— Description of the task —
According to the article on storm Karl, which part of the Alps was the exception to the heavy snowfall that had been forecasted?

— Document excerpt —

An analysis of the perfect storm (November 2017)


By meteomorris on 15 November 2017 · 4

A perfect storm hit the Alps on the 5th of November. This storm called Karl brought a lot of snow to almost the entire Alps and that's pretty unique. We'll analyze storm Karl in this article and explain why this actually was a perfect storm.

A unique storm

The Alps have a special shape. You can draw a straight line through a lot of mountain ranges, but not through the Alps. The Pyrenees, for example, are mountains that run from west to east in a straight line, while the Rocky Mountains, the Andes and the Japanese Alps are stretched fairly straight from the north to the south. The Alps are different, you can draw both lines from the east to west and from the north to the south, like the shape of a hockey stick.

Storms usually come from one direction,and it usually snows on one side of the mountain (Stau), while it wind is stronh on the other side (Föhn). A northern Stau will result in a lot of snowfall on the north side of the main alpine ridge. It won't snow on the south side of the main alpine ridge in Italy. The same goes for a retour d'est where it can snow heavily in the Italian Piedmont, but it won't snow at all across the border in France (the storm is simply blocked by the high peaks that form the border). But Karl was quite unique because it snowed in the entire Alps.

We forecasted a lot of snowfall on our maps and it pretty much all happened, except for the French southern Alps, where the storm arrived with too much heat and moved on too fast.

Storm Karl brought a lot of snow
Storm Karl brought a lot of snow

What's special about Karl

Karl was not that special at first. It was a slow, somewhat rude storm depression that arrived in Portugal and Spain from the west. Karl was fed with warmer air from the south and mild air from the Atlantic on the north (the first image below). Karl was being pushed to the east by a high pressure area on the Atlantic the. Once above Spain, Karl appeared to have the keys to open the door to cold air from the north. A severe storm depression close to Iceland sent cold air to the south. At the same time, Karl moves towards the Mediterranean and with that action it opened the door for the cold air to come in (the second and third image). Karl was sucking up cold air from the north and at the same time was fed with warm air from the south and moisture from the Mediterranean. A Genoa storm depression was born (the fourth image).

— Data shown —

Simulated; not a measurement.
{"formula": "PdRh5Te8", "space_group": "F-43m", "property": "electric field gradients and quadrupole couplings", "method": {"name": "r²SCAN", "program": "dft", "known_error": "In our tests on 74 crystals, 83 quadrupole couplings of various elements lay typically 10% from the measured ones, and within 25% four times in five, though small ones can be far off."}, "notes": ["The gradients are for atoms at rest. Vzz is the tensor's principal value of largest size. A site's number counts its element's sites in the structure's order.", "Spin–orbit coupling is left out, which can move the gradients at and beside Te. In our tests it moved some heavy elements' by next to nothing, and Bi's in Bi₂Se₃ by over half."], "values": {"sites": {"Pd": {"Vzz_1e21_V_per_m2": 0.0}, "Rh1": {"Vzz_1e21_V_per_m2": 0.0}, "Rh2": {"Vzz_1e21_V_per_m2": -2.64, "asymmetry": 0.0, "Vzz_axis": "along ⟨111⟩"}, "Te1": {"Vzz_1e21_V_per_m2": null}, "Te2": {"Vzz_1e21_V_per_m2": null}}}, "structure": {"cell": {"a": 11.028}, "sites": [["Pd", "4a", 0, 0, 0], ["Rh", "4c", 0.25, 0.25, 0.25], ["Rh", "16e", 0.6253, 0.6253, 0.6253], ["Te", "16e", 0.3832, 0.3832, 0.3832], ["Te", "16e", 0.864, 0.864, 0.864]], "relaxed_in": "r²SCAN", "starting_structure": "a calculated one from the Alexandria database"}, "ground_state": {"method": "r²SCAN", "program": "dft", "energy_above_hull_meV_per_atom": 0, "magnetic_order": "none"}, "notes_on_the_results": {"notes": ["In 10²¹ V/m², Vzz comes out as +0.39 (asymmetry 0.00) at Te1 and +0.07 (asymmetry 0.00) at Te2. That isn't given as a value, since it changes much with the k-points.", "By Löwdin's projections, Rh2's d orbitals hold 8.39 electrons, and dxy + dx²−y² − (dxz + dyz)/2 − dz² is −0.07, with z along the axis of Vzz. These counts move charge from anions to cations, so they compare only between sites with like neighbours, and to about 0.03 electron. A positive imbalance makes Vzz more positive, but uneven p orbitals, which aren't counted, often outweigh it."]}, "run_times": {"this_property": ["r²SCAN single point with electric field gradients, 2 runs (14 atoms): 30 s (7×7×7 k-mesh) and 38 s (8×8×8 k-mesh) on 4 vCPUs (AMD EPYC).", "r²SCAN single point (14 atoms, 7×7×7 k-mesh): 39 s on 4 vCPUs (AMD EPYC).", "Together these used 7.1 vCPU-minutes."]}}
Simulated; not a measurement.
{"formula": "TcHBrCl6", "space_group": "P1", "property": "magnetic ground state among collinear orders", "method": {"name": "r²SCAN+rVV10", "program": "dft", "known_error": "On insulators without a U in our tests, it told rightly whether a magnet has a net moment or is an antiferromagnet in 124 of 135, missed measured ordered moments by 0.4 μB on average, and gave an order to 9 of 22 that really have none. Its competing phases and elements may have used any of our builds. Put on one zero, their energies agreed within 0.13 meV per atom in nine of ten, but about one magnetic run in fifty ended in another state."}, "notes": ["The moments are spins alone, and a site's is that within a sphere whose radius is about 0.4 of its atom's shortest bond. That holds only a third to three quarters of a 4d or 5d ion's spin.", "A label such as Cl1 counts that element's sites, in the structure's order.", "Without a U, the gap in r²SCAN+rVV10 of a compound with moments on an open d shell can be several times too narrow."], "caution": "Some of these results are doubtful; see the notes after them.", "values": {"magnetic_order": "antiferromagnetic", "kind_of_order_is_decided_in_this_method": true, "net_moment_μB_per_formula_unit": 0.0, "site_moments_μB": {"Tc": [1.85, -1.85], "Cl1": [0.13, -0.13], "Cl2": [0.13, -0.13]}, "list_of_orders": [{"order": "the ground state's order (spins opposed in 2/3 of the Tc–Tc pairs at 6.15 Å and all at 7.19 Å)", "energy_meV_per_magnetic_atom": -14.2}, {"order": "spins opposed in none of the Tc–Tc pairs at 6.15 Å and all at 7.19 Å", "energy_meV_per_magnetic_atom": -7.7}, {"order": "spins opposed in 2/3 of the Tc–Tc pairs at 6.15 Å and none at 7.19 Å", "energy_meV_per_magnetic_atom": -7.2}, {"order": "parallel spins", "energy_meV_per_magnetic_atom": 0}]}, "structure": {"cell": {"a": 6.146, "b": 6.155, "c": 7.194, "alpha": 89.15, "beta": 86.91, "gamma": 59.92}, "sites": [["Tc", "1a", 0, 0, 0], ["H", "1a", 0.5011, 0.0166, 0.0292], ["Br", "1a", 0.8277, 0.3262, 0.504], ["Cl", "1a", 0.0105, 0.7125, 0.802], ["Cl", "1a", 0.2544, 0.7221, 0.2095], ["Cl", "1a", 0.3276, 0.015, 0.8346], ["Cl", "1a", 0.6339, 0.0211, 0.1794], ["Cl", "1a", 0.683, 0.338, 0.8213], ["Cl", "1a", 0.957, 0.3472, 0.1878]], "relaxed_in": "r²SCAN+rVV10", "starting_structure": "a calculated one from the Alexandria database"}, "ground_state": {"method": "r²SCAN+rVV10", "program": "dft", "energy_above_hull_meV_per_atom": 32}, "notes_on_the_results": {"notes": ["By their coarse meshes of k-points, the list's energies can be several meV off.", "The crystal's relaxation moved far from the starting structure.", "Spins are opposed in 2/3 of the Tc–Tc pairs at 6.15 Å and in all at 7.19 Å. The spins form alternating (111) layers, 4.4 Å apart. With its spins parallel, the net moment is 3.00 μB per formula unit, which counts the spin outside the spheres too.", "This is the lowest state found from 13 collinear starts. The list's distances and energies, per Tc, are from rougher runs with fewer k-points, on the structure relaxed from parallel spins. With the two compared states relaxed and with the full k-points, this state lies 14.4 meV per Tc below parallel spins. The list leaves out the state without moments, which lies at +1225."]}}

— Solution to this task —
The French southern Alps.